Analysis

Editable (wiki) version of this page

The tabbed dialog available with Tools : Statistics : Analysis in SuperMemo provides graphs and tables that illustrate the current state of the learning process in the currently opened collection.

The following tabs are available in the Analysis dialog box:

Distributions
Forgetting curves
3-D Curves
Graphs
3-D Graphs
Approximations
Matrices
Use

In addition to Analysis, SuperMemo provides multiple other analytical tools.

Distributions

Intervals - distribution of inter-repetition intervals in a given collection. By changing the setting of the combo box at the bottom of the dialog, you can see interval distributions for all elements in the collection, for only items, and for only topics.

A-Factors - distribution of A-Factors in a given collection. The distribution itself is not used in Algorithm SM-11, and merely results from it. Note that topics and items use different A-Factor categories. Choose Items only or Topics only at the bottom to see distributions for items or topics. If you choose All elements you will see a less meaningful conglomerate distribution indexed by A-Factor category number.

Repetitions - distribution of the number of repetitions of items or topics in a given collection; only memorized elements are considered in the distribution, i.e. there is no zero-repetitions category.

Lapses - distribution of the number of times particular items in the collection have been forgotten; only memorized elements are considered. You should never have more than 10% of items with more than 3-4 lapses. If this is not the case, you should re-examine the way in which you formulate items (see 20 Rules). As topics are never "forgotten" at repetition time, there are no lapses listed in Lapses if you select Topics only in the element type combo box.

Forgetting Curves

400 forgetting curves are independently plotted in order to compute the RF matrix in Algorithm SM-11. These correspond to twenty repetition number categories and twenty A-Factor categories. For data representation convenience, the columns of the RF matrix for the first repetition are indexed by the number of memory lapses rather than by the A-Factor. By choosing a proper combination of tabs at the bottom of the graph, you can select a forgetting curve of interest. Horizontal axis represents time expressed as: (1) U-Factor, i.e. the ratio of subsequent inter-repetition intervals, or (2) days (only for the first repetition). Vertical axis represents knowledge retention in percent.

◆ **What you will do**:
1. On the SuperMemo Analysis page, why are no lapses shown in Lapses when Topics only is selected? Answer in one to three sentences.
2. Decide whether each statement agrees with the SuperMemo Analysis page. Answer yes or no, and quote the deciding words.
(a) The Repetitions distribution includes a category for elements with zero repetitions.
(b) The distribution of A-Factors is used in Algorithm SM-11.
(c) On the forgetting curves, the vertical axis shows knowledge retention in percent.
3. According to the SuperMemo Analysis page, how many forgetting curves are plotted to compute the RF matrix in Algorithm SM-11?

◆ **Data for analysis**:
Q: What does rev-vdW-DF2 give for La_W defect in a free-standing 2H-WS2 monolayer (remark: a further charge may be stable)?
A: The stable charge state at midgap Fermi level is -1 e.

Q: What does r²SCAN+rVV10 give for substitutional Nb on the Mo site next to Te vacancy in freestanding 2H-MoTe2 monolayer?
A: The stable charge state at midgap Fermi level is -1 e.

Task: estimate the rev-vdW-DF2 result for a vacancy of Pt in free-standing monolayer 1T-PtSe2.
Answer: stable charge state at midgap Fermi level 0.00 e

Task: estimate the rev-vdW-DF2 result for chlorine atom replacing oxygen in a free-standing SnO monolayer.
Answer: stable charge state at midgap Fermi level 1 e

Task: estimate the rev-vdW-DF2 result for Ti on B's site in free-standing monolayer h-BN.
Answer: stable charge state at midgap Fermi level 0.00 e

Q: What does r²SCAN+rVV10 give for an adatom of S on free-standing monolayer PdS2 (pentagonal)?
A: The stable charge state at midgap Fermi level is 0.00 e.

Task: estimate the rev-vdW-DF2 result for Os_W defect in a free-standing 2H-WSe2 monolayer.
Answer: stable charge state at midgap Fermi level 0.00 e

Q: What does dielectric-dependent range-separated hybrid r²SCAN give for isolated nickel adatom on an unsupported phosphorene monolayer?
A: The stable charge state at midgap Fermi level is 0.00 e, the stable charge state, max. is 1 e and the most negative thermodynamically stable charge is 0.00 e.

Task: estimate the r²SCAN+rVV10 result for substitutional Fe on the Mo site next to S vacancy in freestanding 2H-MoS2 monolayer.
Answer: stable charge state at midgap Fermi level 0.00 e

Task: estimate the HSE06 result for substrate-free 1L-InSe with one adsorbed C atom.
Answer: stable charge state at midgap Fermi level 0.00 e, stable charge state, max. 1 e and most negative thermodynamically stable charge -1 e

Q: What does dielectric-dependent range-separated hybrid r²SCAN give for substitutional Se on the Sn site in a freestanding puckered SnSe monolayer?
A: The stable charge state at midgap Fermi level is -2 e, the stable charge state, max. is 2 e and the most negative thermodynamically stable charge is -2 e.

Task: estimate the dielectric-dependent range-separated hybrid r²SCAN result for Al on Hf's site in free-standing monolayer 1T-HfS2.
Answer: stable charge state at midgap Fermi level -1 e, stable charge state, max. 1 e and most negative thermodynamically stable charge -1 e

Formula	Symmetry	Case	Method	Result	lab value
ordered Cd₀.₂₅Zn₀.₇₅Te	#121	-	PET-OMat-S (machine-learned potential)	volume 31.1 Å^3/atom	-
MgLuPd₄In₂	#166	-	r²SCAN	computed energy gap 0.00 eV	-
IrN2	P21/c	+1% uniaxial strain along [010]	HSE	computed smallest direct gap 1.800 eV; reciprocal of the direction-averaged inverse hole effective mass 0.376 m₀; strain energy E_s 2.357 meV per atom; tension-positive uniaxial stress 8.566 GPa	-
tin dioxide	#87	+1.12% shear strain between [100] and [001]	rigid-ion Morse (force field)	strain energy E_s 0.457 meV per atom; shearing stress (τ) 0.869 GPa	-
CaZnSSe	P63mc	-	vdW-DF-C09	effective mass of electrons 0.16 m₀	-
ZnPtSn	#216	-	HSE	compression modulus 118 GPa	-
C₄H₆	#12	-1.5% biaxial strain in the (001) plane	r2SCAN+D3(BJ)	computed smallest direct gap 5.280 eV	-
CsScZnF₆	#149	-	HSE	computed smallest direct gap 7.893 eV	-
Cs₅AuO₂Se	#123	-	SCAN	computed smallest direct gap 1.531 eV	-
Sr₂FeTaO₆	#123	-	PET-OMat-S (machine-learned potential)	second-order elastic constant C44 80.16 GPa; Voigt-Reuss-Hill Poisson ratio ν_VRH 0.249; longitudinal acoustic velocity (polycrystalline average) 6.509 km/s; transverse elastic wave velocity in the polycrystal 3.765 km/s; θ_D from the mean sound velocity 528.5 K	-
NiAs-type MgTe	P63/mmc	-	PET-OMat-S+D3(BJ) (machine-learned potential)	volume 25.4 Å^3/atom	MgTe (P63mc): volume 32.42 Å³/atom (diffraction)
NbPtNi₂Al₄	#160	-	HSE	formation energy from the elements -0.65 eV/atom	-
Fe₂PtNiSi₄	#38	-	GGA-PBEsol	electronic density of states near the Fermi level (within about 0.2 eV) 0.508 states/eV per atom; near-E_F spin polarization -39.53 %; maximum atom-resolved spin moment 1.182 Bohr magnetons	-
GaBiV2O8	P-1	-	M05-2X	computed smallest direct gap 6.186 eV	-
Ca₂SbH	#129	-	LMBJ	computed energy gap 1.08 eV	-
LiZnCl₃	#36	-	rev-vdW-DF2	effective mass of electrons 0.47 m₀	-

First-principles data

r2SCAN+SOC run on Sr2Pt3AuAs4 (P-4m2, tetragonal), neutral point defect Sr(Pt) (4-fold site), supercell of 40 atoms finished: density of states within about 0.4 eV of the Fermi level = 0.321 states/eV per atom
GGA-PBEsol run on Sn3Ge9Si2 (P1, triclinic), neutral point defect Si(Sn) (site 1 of 3), supercell of 28 atoms finished: density of states within about 0.4 eV of the Fermi level = 0.063 states/eV per atom
GGA-PBEsol run on NbVB (I4/mmm, tetragonal), neutral point defect v(B), supercell of 30 atoms finished: density of states within about 0.4 eV of the Fermi level = 0.527 states/eV per atom
HSE06 run on Ti3NiGe2Si2 (Pm, monoclinic), vanadium dopant on a titanium site (6-fold site), 1/12 substitution finished: density of states within about 0.4 eV of the Fermi level = 0.405 states/eV per atom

First-principles data

- Ca1 Mo2 O8 Sr1 (space group No. 82): DFT (PBEsol) (remark: doubtful) hole mass (harmonic mean over directions) 2.266 m_e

Computed values

[r²SCAN] Au impurity in Ti: slope of the stacking-fault energy = -19.159 mJ/m² per at.%, stacking-fault energy of the pure metal = 349.498 mJ/m², volume added per dissolved atom = -1.833 Å³
[r2SCAN+rVV10] Cu(111)/NaTaO₃(120) interface (remark: this method failed a lab check: a work of adhesion's change between two substrates): work of separation = 0.54 J/m², work of adhesion (at most twice the metal's surface energy) = 0.54 J/m², contact angle = 135 degrees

Calculated properties

compound  space group  case  theory  remark  smallest-magnitude principal value of the ²⁹Si hyperfine tensor [MHz]  ²⁹Si principal hyperfine coupling constant (intermediate in magnitude) [MHz]  silicon-29 hyperfine interaction along the principal axis of strongest coupling [MHz]
diamond cubic Si  Fd-3m  interstitial H next to interstitial O, charge 0, spin 1/2, about Cs symmetry, nucleus: Si with 1 H at 1.72 Å and 3 Si at 2.32 Å, with the most spin  HSE  this charge is never the stable one; probably depends on the cell's size; the isotropic part lacks core polarization  -48.1  -48.6  -126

Calculated properties

GGA-PBEsol run on CeRuSiH (space group P4/nmm) finished: N(E) within ~0.4 eV of EF = 1.736 states/eV per atom, spin polarization near EF = 30.93 %, maximum spin magnetic moment on a single atom = 0.331 Bohr magnetons [expt.: ordered moment 1.68 μB (for Ce, 1.5 K, neutron powder diffraction)]
PBEsol0 run on CaSnZnCdO4 (space group Pm) finished: computed energy band gap = 2.2 eV
BLYP run on ordered MgS0.5Te0.5 (1 1 0) (space group I-42d), slab thickness = 10.7 Å finished: conduction band minimum below the vacuum level = 3.1 eV
r²SCAN run on BaPtSn3 intermetallic (space group Fmm2) finished: Debye temperature ΘD from the average sound velocity = 208.0 K
HSE run on Ba2IrAgN (space group P4/mmm), C substituting for N, 1 in 6 finished: N(E) within ~0.4 eV of EF = 0.340 states/eV per atom
HISS run on PdGa4Al intermetallic (space group I4/mcm), cadmium incorporated on the aluminum sublattice (CdAl), 12.5% Cd doping finished: N(E) within ~0.4 eV of EF = 0.202 states/eV per atom
LAK run on HgSnS (mercury tin sulfide) (space group P3m1), (11-20) facet, slab thickness = 9.9 Å (remark: doubtful: it includes the strain energy of another functional's geometry) finished: E_surf = 0.0 J/m^2
HSE run on CsInBr3 (cesium indium bromide) (space group P-1), selenium incorporated on the bromine sublattice (SeBr) (site 1 of 3), 1 out of 18 (remark: doubtful) finished: computed widest gap in the density of states around EF = 1.278 eV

| formula | symmetry | case | functional | formation energy [eV per atom] | observed |
|---|---|---|---|---|---|
| ordered Hf<sub>0.25</sub>Zr<sub>0.75</sub>O<sub>2</sub> | P-1 | - | r2SCAN | -3.76 | - |
| Ac<sub>2</sub>AgO<sub>2</sub>P | P6<sub>3</sub>/mmc | - | r2SCAN | -2.45 | - |
| KMnS2 | P-1 | - | r2SCAN | -1.19 | - |
| dibarium silicide | Fm-3m | - | HSE06 | -0.35 | Ba2Si (Pnma): formation enthalpy -107 kJ/mol (powder, Knudsen effusion vapour pressures) |
| Ga<sub>7</sub>Pd<sub>3</sub> | Im-3m | - | r2SCAN | -0.42 | - |
| As<sub>2</sub>Cu<sub>2</sub>Hf | P-3m1 | - | r2SCAN | -0.51 | - |
| Ge3Te4 | R-3m | - | r2SCAN+rVV10 | -0.03 | - |
| GaHNi<sub>16</sub>Si<sub>31</sub> | R3m | nonmagnetic calculation | r2SCAN | -0.32 | - |
| Bi<sub>7</sub>CaCu<sub>7</sub>O<sub>8</sub>Se<sub>8</sub>Tc | Pm | - | r2SCAN | -0.82 | - |
| BiNaSr<sub>2</sub>Te | P4/nmm | - | r2SCAN+rVV10 | -1.33 | - |
| boron nitride | R3m | - | r2SCAN | -1.31 | BN (hexagonal, P63/mmc): formation enthalpy -59.97 kcal/mol (298 K, fluorine combustion calorimetry) |
| W4(N2H)(N3)23 | P1 | - | HSE06+D3 | 0.66 | - |
| yttrium molybdate | Pbcn | - | r2SCAN | -2.67 | - |
| Mg8Hg3NbTe12 | P1 | - | r2SCAN+rVV10 | -0.66 | - |
| Sr4Ru7Sb8 | C2/m | - | SCAN | -0.54 | - |
| AlCoFe<sub>2</sub>Ti<sub>2</sub> | P3m1 | - | r2SCAN | -0.38 | - |
| Rb3(SH)2(SeH) | P21/c | - | r2SCAN+rVV10 | -0.88 | - |
| B<sub>2</sub>C<sub>4</sub>Sc<sub>2</sub>Ti<sub>3</sub> | P6<sub>3</sub>/mmc | - | r2SCAN | -0.85 | - |
| NaPSr | P-62m | - | r2SCAN+rVV10 | -1.00 | - |
| CReTa | P4/nmm | - | r2SCAN | -0.50 | - |
| Al<sub>7</sub>Cr<sub>7</sub>O<sub>48</sub>Sb<sub>8</sub>SnTl | P1 | - | r2SCAN+U | -2.17 | - |
| Ca<sub>2</sub>Ge<sub>3</sub>Sc<sub>3</sub> | P6<sub>3</sub>/mcm | - | r2SCAN | -0.73 | - |
| Re2Se3S | P-1 | - | r2SCAN | -0.50 | - |
| Zr3GeO | Cmcm | - | r2SCAN | -1.62 | - |
| Li<sub>3</sub>NdOSeTe | P4/nmm | - | r2SCAN+rVV10 | -1.96 | - |
| GaPt | P4/mmm | - | r2SCAN | -0.49 | GaPt (P213): formation enthalpy -114.6 kJ/mol (298 K, direct synthesis calorimetry) |
| CeGaPt<sub>4</sub> | Cmmm | - | r2SCAN | -0.95 | - |
| Bi<sub>22</sub>GeIn<sub>24</sub>Te | Pmm2 | - | r2SCAN+rVV10 | -0.02 | - |
| GdTe | Fm-3m | - | r2SCAN | -1.56 | - |
| B<sub>6</sub>Hf<sub>2</sub>Y | P6/mmm | - | r2SCAN | -0.90 | - |
| rhombohedral AlBiO<sub>3</sub> | - | - | r2SCANh | -2.25 | - |
| Cd<sub>2</sub>Cu<sub>4</sub>MnTi<sub>6</sub> | I4/mmm | - | r2SCAN | -0.10 | - |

DFT results

Within r²SCAN, from the elastic constants, K3Y(BO3)2 (No. 58) is found to have a polycrystalline P-wave velocity V_P of 5.86 km/s, a transverse elastic wave velocity v_t of the polycrystalline material of 2.60 km/s and a θ_D from the elastic constants C_ij of 277 K.

Within r2SCAN, the (102) surface plane of CoPdSn4 (No. 123) is found to have a work function φ of 4.36 eV.

Within r2SCAN, the (111) surface of YPd3S4 (Pm-3n) is found to have a work function φ of 4.70 eV.

langasite-type STGS was studied in r2SCAN, where its formation enthalpy equals -2.92 eV atom⁻¹.

Within r2SCAN, Cs2Mg5Ga3 (No. 139) is found to have a total magnetic moment per atom of 0.00 μ_B/atom.

Within r²SCAN+U, MgFeGaO4 (No. 91) is found to have a bulk modulus B of 191 GPa.

Na3AlAs2 (No. 72) (temperature: 300, carriers: electrons, doping: 19) was studied in phonons at Γ and the response to a field (r²SCAN+rVV10), where its static dielectric constant ε_s (AMSET input) equals 14.2 and its effective polar optical phonon energy equals 22 meV.

Pb3Zn3WO6(PO4)2 (P321) was studied in r²SCANh, where its calculated lowest direct bandgap equals 4.43 eV, its bandgap calculated with spin–orbit coupling (SOC) equals 4.24 eV, its ρ equals 6.79 g/cm^3 and its energy above the lowest-energy combination of other phases equals -4 meV/atom.

The (010) surface of NaPH2 (C2/c) was studied in r²SCAN+rVV10, where its surface formation energy equals 0.19 J/m^2.

Within r2SCAN, BaVO3 (No. 221) is found to have a ρ of 6.44 g/cm^3, an energy above the lowest-energy combination of other phases of 79 meV/atom, an E_coh of 6.00 eV atom⁻¹ and a DOS(E_F) of 0.30 per eV per atom.

Within r2SCAN, Cd3Hf2O7 (No. 36) is found to have a κ_L along a at 300 K (BTE, r2SCAN) of 2.54 W/mK, a b-axis κ_l at T = 300 K obtained by solving the BTE with the r²SCAN functional of 2.91 W/mK, a lattice thermal conductivity κ_L in the c direction at 300 K from the phonon BTE with the r2SCAN functional of 2.92 W/mK, a thermal-conductivity-weighted median phonon mean free path at 300 K from r2SCAN BTE calculations of 21.2 nm, an average LTC at 300 K excluding isotope scattering, from r2SCAN Boltzmann transport calculations of 2.80 W/mK and a four-phonon scattering fraction for heat-carrying modes at 300 K from the Boltzmann transport equation with r2SCAN of 20.6 %.

In the lab, EuB2O4 (Pbcn) shows a density of 4.61 g/cm³. Within r2SCAN, alpha-europium(II) metaborate is found to have a ρ of 4.62 g/cm^3, an energy above the lowest-energy combination of other phases of 11 meV/atom and an E_coh of 6.57 eV atom⁻¹.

◆ **Expected results**:
1. Topics are never "forgotten" at repetition time. Because of this, no lapses are listed in Lapses when Topics only is selected in the element type combo box.

2.
(a) No: "there is no zero-repetitions category."
(b) No: "The distribution itself is not used in Algorithm SM-11, and merely results from it."
(c) Yes: "Vertical axis represents knowledge retention in percent."

3. 400 forgetting curves.